Find an Interesting Spot? Share a Maps Location with Someone Else from Mac OS X
The Maps app in Mac OS X makes it simple to share locations with others, even if the location isn’t defined and just in the middle of nowhere. This is a great trick for many reasons, whether to share a nice spot you found in the city, share with your partner where you left the car at the airport, to send a friend to a great little taco cart, share the secret free parking spots off of Market Street, the location of a great viewpoint with amazing sunsets, a Geocache location, or whatever and where ever else.
Sharing locations initially works just slightly differently if it’s a labeled spot (i.e. already defined on a map) versus an unlabeled spot (i.e. that interesting old barn off the side of highway 1 in the middle of nowhere), but sharing the location is the same either way.
Sharing a Maps Location from Mac
Here’s what to do on a Mac (OS X 10.9 or newer is required):
- From the Maps app, find the spot you want to share by locating it on the map
- For labeled spots: click on the location
- For unlabeled spots: right-click on the specific spot / location, and choose “Drop Pin”
- Click the little (i) button on the location popup to expand available options
- Click the arrow button to open the Share menu, and select how you want to share the location to send it on it’s way
- Optionally, choose “Add Bookmark” to save that pinpoint for quick future reference and directions
The send Maps to iPhone option is instant, whereas the Email option launches the default mail client, Messages goes through the Mac messaging client, and the social sharing options go to their respective service like Twitter or Facebook through the web.
Once the pinned spot has been sent, it can be opened either on another Mac in the Maps app, or on any iOS device through the Maps app too. If it’s saved to an iPhone, it can then be referenced in the future as a destination through Siri’s turn-by-turn navigation directions. Of course, this trick can also go the other way as well, and users on an iPhone or iPad can also pinpoint a location on a map and send or share it with others too.

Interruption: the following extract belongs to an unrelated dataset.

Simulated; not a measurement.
{"film": "amorphous InGaZnO₄ of low density (5.53 g/cm³)", "defect": "one added O", "series": "Added O atoms in amorphous InGaZnO₄ of low density (5.53 g/cm³), from site to site", "method": "Plane-wave PAW DFT in our DFT code, at the one k-point (¼, ¼, ¼) and at the film's own fixed lattice. r²SCAN found the structures, with the middle of a smooth cutoff at 330 eV in the searches and then at 540 eV. HSE06, DD-PBE0 and HISS are single points at those structures, at 510 eV. DD-PBE0 has 1/ε∞ = 0.292 of exact exchange, by the film's calculated ε∞, and HISS is a double range-separated hybrid. An even number of electrons was relaxed without spin, and then tested for a lower magnetic state in r²SCAN, but in the hybrids only at a peroxide's saddles with a narrow gap. \"HSE06, relaxed\" is no single point, but has each structure converged again in HSE06. At each charge DFT relaxed starting structures about the site. Where a first round of those gave a form of the wanted sort, with an even number of electrons, a learned potential proposed more. The lowest form of that sort was taken, which needn't be the lowest in the cell. Where hops were searched, it then settled, step by step, into any lower minimum that it reaches, with its charge kept, over less than 0.2 eV or before any hop. The film wasn't annealed about it. At −2 the added O is an oxide ion like the rest, and is taken to be the one that is left over when all O are matched to the perfect film's sites by the least movement. At 0 two O are bonded, as a peroxide. The first starts lay within about 3.5 Å of the chosen O, and were followed wherever they relaxed to. The charge −1, which has one hole within 4.2 Å of the added O, was searched from their forms. A single hole counts as trapped if two atoms have at least 0.45 of its spin in r²SCAN, by Hirshfeld's moments. r²SCAN tends to spread a hole, and to distort the film too little about it. It may find none where a hybrid would, and the hybrids' single points may bind one too weakly. That, or a missed form, would make the correlation energy U too low. So a hole was also relaxed in HSE06 directly, with the metals pushed back from one O near the defect, and the spin set there. It began from r²SCAN's lowest minimum, or from the form with no hole, and r²SCAN's starts may include its result. In \"HSE06, relaxed\", levels and comparisons between sites take the lower of the two forms, unless that hole went over 4.2 Å away. Where it's over 0.1 eV the lower, those comparisons leave out the other methods' values that involve this charge, as a film's means always do. They leave out those values in every method where HSE06's hole didn't stay at the defect, and r²SCAN's lies over 0.2 eV above one that spread or went elsewhere. A formation energy has the Fermi level at the same method's conduction edge, counts O from ½O₂ at rest, and has Kumagai and Oba's correction for a charge's images. A level (q/q′) is the Fermi level at which those charges' lowest forms tie. Unless they say otherwise, levels are counted from the same method's conduction edge in the perfect cell, with its atoms at rest, so a positive one is in the band. The valence edge is that cell's highest filled level, and a level under it means that the holes would rather be in the band. Two charges' forms may lie at different places, and what is calculated from both then includes the energy of that move. The edges are from a 2×2×2 mesh through Γ. Electrons that spread over more than a quarter of the atoms are the band's, and give no value. Atoms' charges and spins, lengths and harmonic wavenumbers are r²SCAN's, the last with all but the defect's own atoms held. A free energy adds the ideal gases, those atoms' modes and an O₂'s spin states, less the chosen O's three modes for each O of the film that those atoms include or replace, and no other change in the film's vibrations or edges. To see whether the glass itself had relaxed, each of r²SCAN's forms was undone and relaxed, which can miss a gain. A form one hop away wasn't, and may include one. It's the end of a hop that was recorded, and others may end lower. In, Ga and Zn count as bonded to O, F or N within 2.65, 2.35 and 2.5 Å, and to Cl within 0.35 more. Two anions are bonded within 2.1 Å, or 2.3 with Cl. A metal's count of O leaves out an added O₂. Its bond to O is broken or made if it passes that length by 0.15 Å on both sides. Coordinates are in Å from the middle of the defect's anions, or from the O that has most of a lone hole, as are a form's distances to the chosen site and to other forms. The film's change leaves out any atom that is added or taken out, with its bonds.", "film's_making": "The film is modelled by 8 cubic, periodic and stoichiometric cells of 168 atoms, with no surface and no hydrogen of their own. A learned potential cooled each from a melt, at 10 K/ps from 1,900 to 700 K, in a swollen box that it then released, which left it less dense, with wider voids. r²SCAN relaxed the cells to zero pressure, though a cube keeps a shear stress of about 1 GPa, and aged them: it put a vacancy (neutral, and +2) or a proton at each O, or a hydride beside each metal atom, relaxed, undid that and relaxed again, and kept any form that was over 0.04 eV lower with no O–O or metal–metal bond. A wider search can still find lower ones. A sputtered or ALD film isn't made so, and its structure may differ.", "known_errors": "At 30 sites of ten such defects in three compositions, r²SCAN's search was repeated with up to twice the starts and other random shakes. Of their 55 forms, 51 kept their energy within 0.05 eV. The other four differed by 0.3 to 0.5 eV (20 to 35% of r²SCAN's mean gap), two each way, so a search can miss a lower form. In cells four times as large, relaxed again in r²SCAN at the lower cutoff and with no new search, 55 formation energies moved by 0.13 eV, and 39 levels by 0.12 (root mean squares; both about 9% of that gap). Those of charged added O, of two holes and of two trapped electrons moved by up to 0.5. At the same structures, 16 r²SCAN levels differed in VASP by 0.04 eV, and 47 formation energies by 0.08 (root mean squares; 3 and 6% of that gap). From each method's conduction edge, 27 two-electron levels of added O, and of N, F or Cl in an O's place, lay on average 0.60 eV higher in r²SCAN than in the RPA with G₀W₀'s edge, and 0.42 higher in HSE06 (20 and 14% of G₀W₀'s gap). DD-PBE0's and HISS's differed from the RPA's by 2 and 4% of it (root mean squares).", "lab_check": "No energy or level of this defect in an amorphous film was compared with a measurement, so those and their trends with composition are unchecked. We found no sound measured energy of a peroxide of In, Ga or Zn. In crystals, the enthalpies of making Li₂O₂, SrO₂ and BaO₂ from their metals' oxides and O₂ were compared with measured ones, at 298 K and with r²SCAN's harmonic modes. HSE06's were too high by 0.29 eV for each added O (a root mean square; 49% of their size), which misses our bar of 0.2 eV, DD-PBE0's by 49%, HISS's by 41% and r²SCAN's by 27%. HSE06's changes between metals were off by 17% of the measured changes, within our bar of 50%. HSE06's gap of amorphous InGaZnO₄ is 21% under measured ones, and DD-PBE0's and HISS's are 8 to 9% over.", "cell": {"atoms": "In24 Ga24 Zn24 O96", "side_Å": 13.13, "film's_density_g/cm³": 5.53}, "site": "cell 3, site 93, an O that was chosen at random, apart from its cell's others", "cell's_gap_eV": {"r²SCAN": 1.5, "HSE06": 2.61, "DD-PBE0": 3.72, "HISS": 3.56, "HSE06, relaxed": 2.78}, "calculated_static_permittivity_in_the_correction": 11.0, "charges": [{"charge": "0", "starting_structures": "45", "it_is": "a peroxide ion", "bonds": ["O–O at 1.491 Å"], "its_anions": [{"atom": "O", "its_metals_(and_how_many_O_each_has)": "Ga at 1.86 Å (4 O)", "Bader_charge_e": -0.67}, {"atom": "O", "its_metals_(and_how_many_O_each_has)": "Zn at 2.12 Å (4 O), Zn at 2.14 Å (4 O), In at 2.22 Å (6 O)", "Bader_charge_e": -0.73}], "from_the_chosen_site_Å": 3.24, "film's_change": {"furthest_move": "O by 0.49 Å", "bonds_broken": "1 Ga–O"}, "atoms_within_3.5_Å_xyz": "O -0.34 0.63 0.20; O 0.34 -0.63 -0.20; Ga 0.62 2.01 -0.63; Zn -1.29 -1.99 0.13; In 0.11 -0.55 -2.41; Zn 2.40 -1.12 -0.37; O 1.38 1.17 -2.10; O -1.58 -1.85 -1.92; O -1.51 0.87 -2.68; In -2.87 -0.19 -1.43; O -2.98 -1.17 0.52; O 2.03 2.60 0.39; O -0.10 -3.36 0.32; O 1.83 -2.16 -1.95", "its_own_atoms'_wavenumbers_cm⁻¹": [878, 527, 377, 355, 237, 158], "formation_energy_eV": {"r²SCAN": 0.55, "HSE06": 0.73, "DD-PBE0": 0.7, "HISS": 0.61, "HSE06, relaxed": 0.74}, "to_add_for_a_free_energy_eV": {"against": "0.2 bar of O₂", "100 °C": 0.36, "250 °C": 0.5, "400 °C": 0.63}}, {"charge": "−1", "starting_structures": "7", "its_anions": [{"atom": "O", "its_metals_(and_how_many_O_each_has)": "Zn at 1.93 Å (5 O), Zn at 1.94 Å (5 O), In at 2.24 Å (5 O)", "Bader_charge_e": -1.05, "spin": 0.41}], "atoms_with_at_least_0.1_of_the_hole's_spin": [{"atom": "O", "its_metals_(and_how_many_O_each_has)": "Zn at 1.93 Å (5 O), Zn at 1.94 Å (5 O), In at 2.24 Å (5 O)", "Bader_charge_e": -1.05, "spin": 0.41, "is_the_defect's_own_atom": true}, {"atom": "O", "its_metals_(and_how_many_O_each_has)": "Zn at 1.93 Å (5 O), Zn at 1.95 Å (5 O), In at 2.17 Å (5 O)", "Bader_charge_e": -1.18, "spin": 0.2, "from_the_first_Å": 2.74, "is_the_defect's_own_atom": false}, {"atom": "O", "its_metals_(and_how_many_O_each_has)": "Zn at 1.87 Å (4 O), Zn at 1.88 Å (4 O), In at 2.07 Å (5 O)", "Bader_charge_e": -1.2, "spin": 0.12, "from_the_first_Å": 2.62, "is_the_defect's_own_atom": false}], "from_the_chosen_site_Å": 2.37, "film's_change": {"furthest_move": "Zn by 1.08 Å", "move_over_0.5_Å": "1 Zn and 4 O", "bonds_broken": "1 In–O and 1 Zn–O", "bonds_made": "1 In–O"}, "atoms_within_3.5_Å_xyz": "O 0.00 0.00 0.00; Zn -0.17 0.05 -1.92; Zn 1.00 -1.65 -0.13; In -2.12 0.55 0.48; O -1.07 0.84 2.23; O 0.91 -1.57 -2.06; Zn 0.12 -0.54 2.70; O -2.29 0.53 -1.60; O 0.97 -2.01 1.82; O -0.99 -2.93 -0.34; O 1.22 1.66 -2.35; O -3.02 -1.28 0.89", "formation_energy_eV": {"r²SCAN": 0.27, "HSE06": 0.73, "DD-PBE0": 0.3, "HISS": 0.43}, "of_which_the_images'_correction_in_r²SCAN_eV": 0.11, "the_hole_as_it_relaxed_in_HSE06_directly,_with_that_method's_lengths_and_spins": {"its_anions": [{"atom": "O", "its_metals_(and_how_many_O_each_has)": "Zn at 1.96 Å (5 O), Zn at 1.99 Å (4 O), In at 2.29 Å (5 O)", "spin": 0.62}], "atoms_with_at_least_0.1_of_the_hole's_spin": [{"atom": "O", "its_metals_(and_how_many_O_each_has)": "Zn at 1.96 Å (5 O), Zn at 1.99 Å (4 O), In at 2.29 Å (5 O)", "spin": 0.62, "is_the_defect's_own_atom": true}, {"atom": "O", "its_metals_(and_how_many_O_each_has)": "Zn at 1.89 Å (4 O), Zn at 1.92 Å (5 O), In at 2.11 Å (5 O)", "spin": 0.18, "from_the_first_Å": 2.62, "is_the_defect's_own_atom": false}, {"atom": "O", "its_metals_(and_how_many_O_each_has)": "Zn at 1.87 Å (4 O), Zn at 1.89 Å (4 O), In at 2.05 Å (5 O)", "spin": 0.1, "from_the_first_Å": 2.5, "is_the_defect's_own_atom": false}], "from_the_chosen_site_Å": 2.38, "from_the_other_charges'_forms_Å": {"0": 2.7, "−2": 0.2}, "film's_change": {"furthest_move": "Zn by 0.84 Å", "move_over_0.5_Å": "1 Zn and 1 O", "bonds_broken": "1 Zn–O"}, "formation_energy_eV": {"HSE06, relaxed": 0.64}}}, {"charge": "−2", "starting_structures": "39", "it_is": "an oxide ion", "its_anions": [{"atom": "O", "its_metals_(and_how_many_O_each_has)": "Zn at 1.87 Å (4 O), Zn at 1.93 Å (5 O), In at 2.11 Å (5 O)", "Bader_charge_e": -1.27}], "from_the_chosen_site_Å": 2.22, "film's_change": {"furthest_move": "Zn by 1.11 Å", "move_over_0.5_Å": "3 Zn, 5 O and 1 In", "bonds_broken": "1 In–O and 2 Zn–O", "bonds_made": "1 In–O, 1 Ga–O and 3 Zn–O"}, "atoms_within_3.5_Å_xyz": "O 0.00 0.00 0.00; Zn 0.13 0.01 -1.86; Zn 0.92 -1.69 0.00; In -1.97 0.44 0.59; O -1.18 0.79 2.47; O 1.05 -1.71 -2.11; O -2.55 0.61 -1.35; Zn 0.06 -0.56 2.92; O 0.91 -2.02 2.03; O 1.28 1.71 -2.21; O -0.94 -2.93 -0.21; O -2.99 -1.33 1.07", "its_own_atoms'_wavenumbers_cm⁻¹": [580, 482, 297], "highest_filled_Kohn–Sham_level,_where_it's_over_the_valence_edge_and_lies_at_the_defect,_from_the_conduction_edge_eV": {"r²SCAN": -0.71, "HSE06": -1.83, "DD-PBE0": -2.94, "HISS": -2.71, "HSE06, relaxed": -1.89}, "formation_energy_eV": {"r²SCAN": -0.53, "HSE06": -0.6, "DD-PBE0": -1.55, "HISS": -1.41, "HSE06, relaxed": -0.65}, "of_which_the_images'_correction_in_r²SCAN_eV": 0.43, "to_add_for_a_free_energy_eV": {"against": "0.2 bar of O₂", "100 °C": 0.39, "250 °C": 0.54, "400 °C": 0.69}}], "between_the_charges'_forms_in_r²SCAN_Å": {"0 and −1": 2.8, "0 and −2": 2.6, "−1 and −2": 0.2}, "levels_from_the_conduction_edge_eV": {"(0/−2)": {"r²SCAN": -0.54, "HSE06": -0.67, "DD-PBE0": -1.13, "HISS": -1.01, "HSE06, relaxed": -0.7}, "(0/−1)": {"r²SCAN": -0.27, "HSE06": 0.01, "DD-PBE0": -0.4, "HISS": -0.18, "HSE06, relaxed": -0.1}, "(−1/−2)": {"r²SCAN": -0.8, "HSE06": -1.34, "DD-PBE0": -1.85, "HISS": -1.84, "HSE06, relaxed": -1.29}}, "those_levels_over_the_valence_edge_eV": {"(0/−2)": {"r²SCAN": 0.96, "HSE06": 1.95, "DD-PBE0": 2.6, "HISS": 2.55, "HSE06, relaxed": 2.08}, "(0/−1)": {"r²SCAN": 1.22, "HSE06": 2.62, "DD-PBE0": 3.32, "HISS": 3.38, "HSE06, relaxed": 2.68}, "(−1/−2)": {"r²SCAN": 0.69, "HSE06": 1.27, "DD-PBE0": 1.87, "HISS": 1.72, "HSE06, relaxed": 1.48}}, "correlation_energy_U,_the_second_electron's_level_less_the_first's_eV": {"r²SCAN": -0.53, "HSE06": -1.35, "DD-PBE0": -1.45, "HISS": -1.66, "HSE06, relaxed": -1.19}, "stablest_of_these_charges_at_the_conduction_edge,_before_any_hop": {"r²SCAN": "−2", "HSE06": "−2", "DD-PBE0": "−2", "HISS": "−2", "HSE06, relaxed": "−2"}, "those_methods_agree_on_it": true, "notes": ["At charge −1, relaxing in HSE06 led to another structure, with a move of 0.8 Å, so that has no value.", "HSE06's relaxation of the perfect film moved an atom by 0.6 Å, so its formation energies may include a change of the film's own."], "note_on_the_runs": "A run of rough relaxations has up to four, with the time of all and the steps of the longest.", "run_times": ["rough r²SCAN relaxations of a search, in our DFT code, 35 runs (168 to 169 atoms): 180 to 1,657 s each on 4 vCPUs (AMD EPYC, Intel Xeon).", "relaxations with a learned potential, and not DFT, 2 runs (169 atoms): 7 to 8 s each on one shared H100.", "r²SCAN relaxation and single point, in our DFT code, 4 runs (168 to 169 atoms): 216 to 838 s each on 8 vCPUs (AMD EPYC, Intel Xeon).", "single points in HSE06, DD-PBE0, HISS, with the search for lower states, in our DFT code, 3 runs (169 atoms): 44 to 130 s each on one H100.", "HSE06 relaxation and single point, in our DFT code, 4 runs (169 atoms): 27 to 61 s each on one H100.", "r²SCAN force constants by finite differences, in our DFT code, 3 runs (168 to 169 atoms): 300 to 565 s each on 8 vCPUs (AMD EPYC, Intel Xeon).", "the molecule O₂ in each method, in our DFT code (2 atoms): 229 s on 8 vCPUs (AMD EPYC).", "rough r²SCAN relaxations of a search, in our DFT code (168 atoms): 63 s on 8 vCPUs (AMD EPYC).", "single points in HSE06, DD-PBE0, HISS, with the search for lower states, in our DFT code (168 atoms): 55 s on one H200.", "HSE06 relaxation and single point, in our DFT code (168 atoms): 26 s on one H200.", "single points in r²SCAN, HSE06, DD-PBE0, HISS, with the search for lower states, in our DFT code (168 atoms): 135 s on one H200.", "single points in HSE06, with the search for lower states, in our DFT code (168 atoms): 38 s on one H200."]}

This is obviously useful for directions and normal mapping usage, but photography fans in particular may find this to be an extra great tool, because it makes sharing precise spots of their favorite shooting locations extremely easy. Have fun out there!
Last time I used this feature (month or 2 ago), it gave me a Google Maps link with Apple metadata in it. That’s really good of Apple, making the share links accessible by everybody but still giving Apple users special benefits
I can’t say I’m a fan of Apple Maps, I prefer to use the free app I got years ago called Where Did I Park My Car. Works v. well.
That is a great trick, and you can actually do the same thing with Google Maps on the web (or on the iPhone app). I opt for the Google Maps route because it allows for offline caching, hugely important if you’re going to be out of a service area for activities like geocaching as you mention, or for backcountry skiing. I know some outfitters who use this instead of a regular old GPS to keep track of great fly fishing spots and share the goods among staff too.
You guys wrote about the Google offline maps cache trick here https://osxdaily.com/2013/07/17/use-google-maps-offline-download-maps-cache/ and I use it very often. Too bad it’s hidden, it’s amazing. The question is, why doesn’t Apple Maps do caching yet? Seems like a no brainer, right?